Why would Stein lie like this? Well, one can’t ever be sure how accurately one can gauge another’s motive from a distance, but three thoughts come to mind, to wit: unapologetic former speech writer for Richard Nixon; professional propagandist; the phrase “pieces of silver.”

And did you get the clue in the painting? Look again. Baby Jesus is a blue-eyed, blond-haired Aryan cherub and most definitely not the child of Levantine Jewish parents (OK, for the sake of argument, one Levantine Jewish parent and one God).

5 People have left comments on this post



» Peter said: { Apr 2, 2008 - 03:04:57 }

Exactly.
Which is why I was a little surprised, to read at the bottom of Sheril Kirsherbaum’s somewhat misguided post someone chiding PZ’s upthread comment thusly:

re: PZ Myers said *”Ben Stein daubing himself with the ashes of Dachau”* That is soooo anti-semitic…Is it only anti-semitism then, when left wing Jewish ideas are under scrutiny? Is ok to mock right wing jewish thought,tactical positioning, and idiocy ala Stein in such a Jew bashing way then?

Probably “the real cmf” is pretty-much alone in considering that imagery to be “Jew bashing”, but as a (very much non-practising) Jew myself let me point out that the genuinely offensive fact is that Ben Stein is, in PZ’s evocative words, “daubing himself with the ashes of Dachau”, playing on his own Jewish heritage while presenting the foolish argument that there are (any kind of) parallels between insisting on real scientific credentials when claiming to practice science and systematically murdering millions of people because of their (racial) heritage.

» Peter said: { Apr 2, 2008 - 03:04:53 }

Misplaced comma up there after “surprised”. Sorry ;)

» Peter said: { Apr 2, 2008 - 03:04:37 }

Shit, and I misspelled “Kirshenbaum”. *sigh*

» Chris Lawson said: { Apr 2, 2008 - 04:04:39 }

That’s why I think Ben Stein was such an inspired choice to head this documentary. He’s got a long track record of supporting hard-right-wing causes and being horrendously mercenary about it, and he’s Jewish (although I have no idea how actively observant he is). Being Jewish gives him two major selling points to his masters: (i) he is one of the very few ID people coming from a non-Christian background and can therefore encourage their deceitful line that ID isn’t just Christian fundamentalism, and (ii) he can repeat that old Creationist lie about Darwin leading to Hitler, safe in the knowledge that any rebukes or counter-arguments can be labelled anti-Semitic regardless of the whether they actually are.
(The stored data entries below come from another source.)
{"formula": "AuPdIn", "sg": "C2/m", "xc": "SG4", "energy of formation [eV per atom]": -0.4}
{"formula": "LaO₆TaTi", "sg": "P3̄1c, No. 163", "xc": "r2SCAN+D3(BJ)-ATM", "computed smallest direct gap [eV]": 4.048}
{"formula": "AgBiOSe", "sg": "P4/nmm, No. 129", "xc": "SevenNet-l3i5+D3(BJ) (machine-learned potential)", "volume [Å³ per atom]": 19}
{"formula": "AuCuO₄Sc₂", "sg": "P6̄m2, No. 187", "case": "at 4 GPa", "xc": "HSE06", "volume [Å³ per atom]": 13}
{"formula": "MoNbSi₂Y₂", "sg": "P4̄m2, No. 115", "xc": "PBEsol", "remark": "doubtful: the cells may be in different spin or electronic states, so their differences needn't come from the stated change", "Drude plasma energy (mean over directions) [eV]": 3.596, "Drude plasma energy (in the basal plane) [eV]": 3.772, "Drude plasma energy (along c) [eV]": 3.216, "resistivity times mean free path, ρλ (mean over directions) [10⁻¹⁶ Ω m²]": 15.62, "resistivity times mean free path, ρλ (in the basal plane) [10⁻¹⁶ Ω m²]": 14.27, "resistivity times mean free path, ρλ (along c) [10⁻¹⁶ Ω m²]": 19.24}
{"formula": "NbTaTi", "sg": "Imma, No. 74", "case": "on the lattice of TaNbMn", "xc": "HSE06", "remark": "doubtful: it relaxed to a cell whose proportions differ from the given one's by over 8%", "density of states within about 0.2 eV of the Fermi level [states/eV per atom]": 1.102}
{"formula": "Zr2AuB2", "sg": "Cmmm", "xc": "r2SCAN+SOC", "density of states within about 0.2 eV of the Fermi level [states/eV per atom]": 0.469}
{"formula": "PtRh₄", "sg": "I4/m, No. 87", "xc": "PBEsol", "bulk modulus [GPa]": 295}
{"formula": "AgCaGa₃", "sg": "I4̄m2, No. 119", "xc": "PBEsol", "resistivity at 300 K [μΩ cm]": 16}
{"formula": "N₅Nb₄", "sg": "I4/m, No. 87", "case": "+0.75% uniaxial strain along [100]", "xc": "HSEsol", "computed band gap [eV]": 0.0}
{"formula": "Ga2Al5As7", "sg": "R3m", "xc": "PET-OMat-S+D3(BJ) (machine-learned potential)", "elastic Debye temperature [K]": 360.3}
{"formula": "Cl₂FY", "sg": "P6₃/mmc, No. 194", "xc": "LDA", "energy of formation [eV per atom]": -3.2}
{"formula": "MgPb₂Se₄Sn", "sg": "P2/m, No. 10", "case": "+0.75% uniaxial strain along [010]", "xc": "HISS", "computed smallest direct gap [eV]": 0.279}
{"formula": "B₃N₄Ti", "sg": "Pm, No. 6", "xc": "r²SCAN", "remark": "without LO-TO splitting", "top optical phonon [cm⁻¹]": 1234}
{"formula": "CsCuK₄O₂Se", "sg": "P4/mmm, No. 123", "case": "+1.5% uniaxial strain along [001]", "xc": "r2SCAN+D3(BJ)-ATM", "remark": "without LO-TO splitting", "top optical phonon [cm⁻¹]": 631}
{"formula": "InSiTe₃", "sg": "C2/m, No. 12", "xc": "MVS", "hole mass (harmonic mean over directions) [m_e]": 0.480}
First-principles data

- Mg<sub>5</sub>CoO<sub>6</sub> in C2/m, (111) surface, terminated by Mg<sub>2</sub>O<sub>2</sub> over MgCoO<sub>2</sub>: r²SCAN+U O surface-atom displacement along the outward normal, referenced to the slab center 0.02 Å, Mg surface-atom displacement along the outward normal, referenced to the slab center -0.08 Å
- Sc<sub>1.875</sub>Al<sub>0.125</sub>O<sub>3</sub> in Ia-3, random mixed crystal: r²SCAN (remark: The cell didn't keep the structure that is given, since the atoms of one kind of site moved 0.12 Å together, so its values are those of a distorted form) enthalpy of mixing 15.7 meV per atom, Ω (regular solution model) 0.670 eV per shared site, mass density 3.85 g/cc, (V − V<sub>Vegard</sub>)/V<sub>Vegard</sub> 0.1 %
- gallium(III) nitride, interstitial Br (Br<sub>i</sub>) diffusion, wurtzite, charge state +1: HSE (remark: In r2SCAN a form with the displaced host atom further from the guest, or the host further rearranged, lies up to 0.2 eV below the lowest compact form; this method missed its lab check) hopping barrier within the (0 0 1) plane 1.29 eV
- pyrite-type GeN<sub>2</sub>, Va<sub>N</sub> defect: DD-RSH-CAM ε(−/3−) − E<sub>v</sub> 3.07 eV, E<sub>c</sub> − ε(−/3−) 1.03 eV
- LiGdCl<sub>4</sub> in I4<sub>1</sub>/a, (112) surface, terminated by Cl over 2 Cl: r²SCAN site-projected magnetic moment of the outermost Gd atoms 6.96 μB
- NdPd2Si2 in I4/mmm, (101) surface, ending in half a plane of Nd over Pd: r²SCAN work function Φ 2.85 eV
- L10 NiCu in P4/mmm, (001) surface, terminated by Ni over Cu: r²SCAN work function Φ 4.78 eV
- Zr<sub>2</sub>TiInN in P4/mmm, (110) surface, terminated by half a layer of Zr over TiInN: r²SCAN Zr surface-atom displacement along the outward normal, referenced to the slab center -0.30 Å
- rhombohedral GST124, (10-14) surface, terminated by half a layer of Ge over Te, from the bulk band edges: HSE electron affinity 4.12 eV
- Sr<sub>2</sub>ZnBiN in P2<sub>1</sub>/m, (10-1) surface, terminated by Bi over Sr: r²SCAN+rVV10 tensile surface stress τ averaged over in-plane directions 0.2 N/m
- YMgInS4 in Imma, Li on Mg's site: r²SCAN with HSE06 band edges zero-phonon line (ZPL) for electron capture at q = 0 1.11 eV, Franck–Condon relaxation energy on electron trapping by the 0 charge state 0.65 eV, average phonon energy ⟨ħω⟩ for electron trapping at a defect of charge 0 25 meV, lower bound to the Huang-Rhys S factor for electron capture at a centre in charge state 0 25.6, classical ΔE<sub>b</sub> for nonradiative electron capture at charge 0 0.08 eV, PL peak position for radiative electron capture by the 0 charge state 0.45 eV
- Ba3Zr2O7 in I4/mmm, Zr on Ba's site, site 4e at 0 0 0.19: HSE (remark: further charges may be stable) ε(2+/+) − E<sub>v</sub> 4.37 eV, E<sub>c</sub> − ε(2+/+) 0.32 eV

As such, the very presence of Ben Stein as the host of the film is a calculated tactic to improve the effectiveness of the deceit. It is such a clever masterstroke that Stein himself and his production team don’t need to raise the charge of anti-Semitism themselves. Clueless *pro-evolution* writers will do it for them. As your example attests.

» Peter Hollo said: { Apr 2, 2008 - 09:04:42 }

All the more reason for us to speak out about it! (Rather than ignore it in the hope it’ll go away…)

In my continuing self-editing (I’m a self-editing Jew!), I must point out that I managed to recall that “practise” is the correct spelling of the verb, but I still misspelled it in my comment.